The two-component polymers' properties depended strongly on the methoxyarylpropylene used. "This raised the intriguing question of whether a three-component 'terpolymer' of ethylene and two different methoxyaryl-functionalized propylenes would show unique synergistic effects on the mechanical and self-healing properties," adds Hou.

Now, Hou, four RIKEN colleagues and a collaborator have confirmed that terpolymers can show unprecedented mechanical and self-healing performance. Their elastomeric polymer could be stretched to almost 14 times its original length before breaking. And when cut in two, the polymer healed itself within five minutes to recover 99% of its toughness and 97% of its tensile strength (Fig. 1).

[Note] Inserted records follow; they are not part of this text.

Calculated properties

| crystal | space group | case | theory | result |
|---|---|---|---|---|
| LaPdGa5 | P4/mmm | Ce substituting for La, 1 in 4 | HSE06 hybrid DFT | substitution energy E_sub -0.1 eV |
| rhombohedral KLi2As | R-3m | - | rev-vdW-DF2 | orientationally averaged effective hole mass (harmonic average) 0.302 mₑ |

Q: What does RPBE ΔSCF on r2SCAN+rVV10 geometries give for a surface Cu atom (bonded to 7 Cu; level with the surface's top heavy atom; one of 12 alike) of clean Cu(110) surface?
A: The EB(Cu 2p3/2) (EF = 0, calibrated to one experimental line) is 932.39 eV and the XPS chemical shift of Cu 2p3/2 from the substrate component is -0.43 eV.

gaseous Zn(EtCp), name: (ethylcyclopentadienyl)zinc
functional: binary-encounter-Bethe (BEB) theory on Hartree-Fock orbitals with an ωB97M-V threshold
remark: not checked against measurements
total electron-impact ionization cross section Q_ion(50 eV): 17.9 Å²
total electron-impact ionization cross section Q_ion(70 eV): 18.8 Å²
total electron-impact ionization cross section Q_ion(100 eV): 18.3 Å²
total electron-impact ionization cross section Q_ion(200 eV): 14.7 Å²
total electron-impact ionization cross section Q_ion(500 eV): 8.91 Å²
total electron-impact ionization cross section Q_ion(1000 eV): 5.51 Å²

tetragonal NiZn, structure optimized with r2SCAN
functional: PBEsol + Boltzmann transport with a constant mean free path
remark: not checked against measurements
three-axis-averaged transverse orbital Δρ/ρ(0) at Bℓ = 100 T nm (ℓ the mean free path): 0.47 %
three-axis-averaged transverse orbital Δρ/ρ(0) at Bℓ = 1000 T nm (ℓ the mean free path): 16 %
longitudinal orbital MR (three-axis average, field × mean free path = 100 T nm): 0.087 %
longitudinal orbital MR (three-axis average, field × mean free path = 1000 T nm): 2.1 %

reaction Ir(CH3CH(CH2)CH3)F5* → Ir(CH3C(CH2)CH3)F5* + H* on Al/Ir-terminated IrAl(110)
functional: RPBE//rev-vdW-DF2
remark: a bond is so stretched that an adsorbate may be little more than its pieces
intrinsic activation energy of the surface step, from the adsorbed reactant: 0.72 eV

clean W(110) surface, inhibitor layer of acetone (bound by acetone → C3H5O* + ½ H2), lateral cell area: 1.48 nm²
functional: optB88-vdW//r²SCAN+rVV10
remark: r2SCAN+rVV10 missed its lab check on layers' densities and losses
incremental reaction energy per molecule from 0 to 0.7 molecules per nm²: -1.78 eV
incremental reaction energy per molecule from 0.7 to 1.3 molecules per nm²: -1.77 eV
incremental reaction energy per molecule from 1.3 to 2 molecules per nm²: -1.90 eV
incremental reaction energy per molecule from 2 to 2.7 molecules per nm²: -2.04 eV
incremental reaction energy per molecule from 2.7 to 4 molecules per nm²: -1.00 eV
incremental reaction energy per molecule from 4 to 4.7 molecules per nm²: -0.90 eV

The material's exceptional performance can be explained by its unique molecular structure, Hou notes. The polymer consisted of three nanoscale component subsections, or 'blocks," with quite different physical properties, the team showed. Each methoxyarylpropylene formed relatively long alternating ethylene-methoxyarylpropylene sequences. One methoxyarylpropylene formed sequences that were soft and flexible, whereas the other gave sequences that were hard. A third sequence type, consisting of relatively short ethylene−ethylene blocks, was crystalline in nature.

"The polymer's excellent elastomeric and self-healing properties are due to the formation of this nanoscale three-dimensional network," says Hou. The long, soft sections form a highly flexible matrix, within which are hard and crystalline sections that rapidly re-aggregate after the material is cut, thereby self-healing any damage.

This polymerization method using a scandium catalyst offers many avenues for further polymer development. "We anticipate our approach will enable additional functions to be easily incorporated into this novel class of self-healing polymer," says Hou. "And we expect our self-healing mechanism will guide the design and creation of various new self-healing polymers through microstructural control."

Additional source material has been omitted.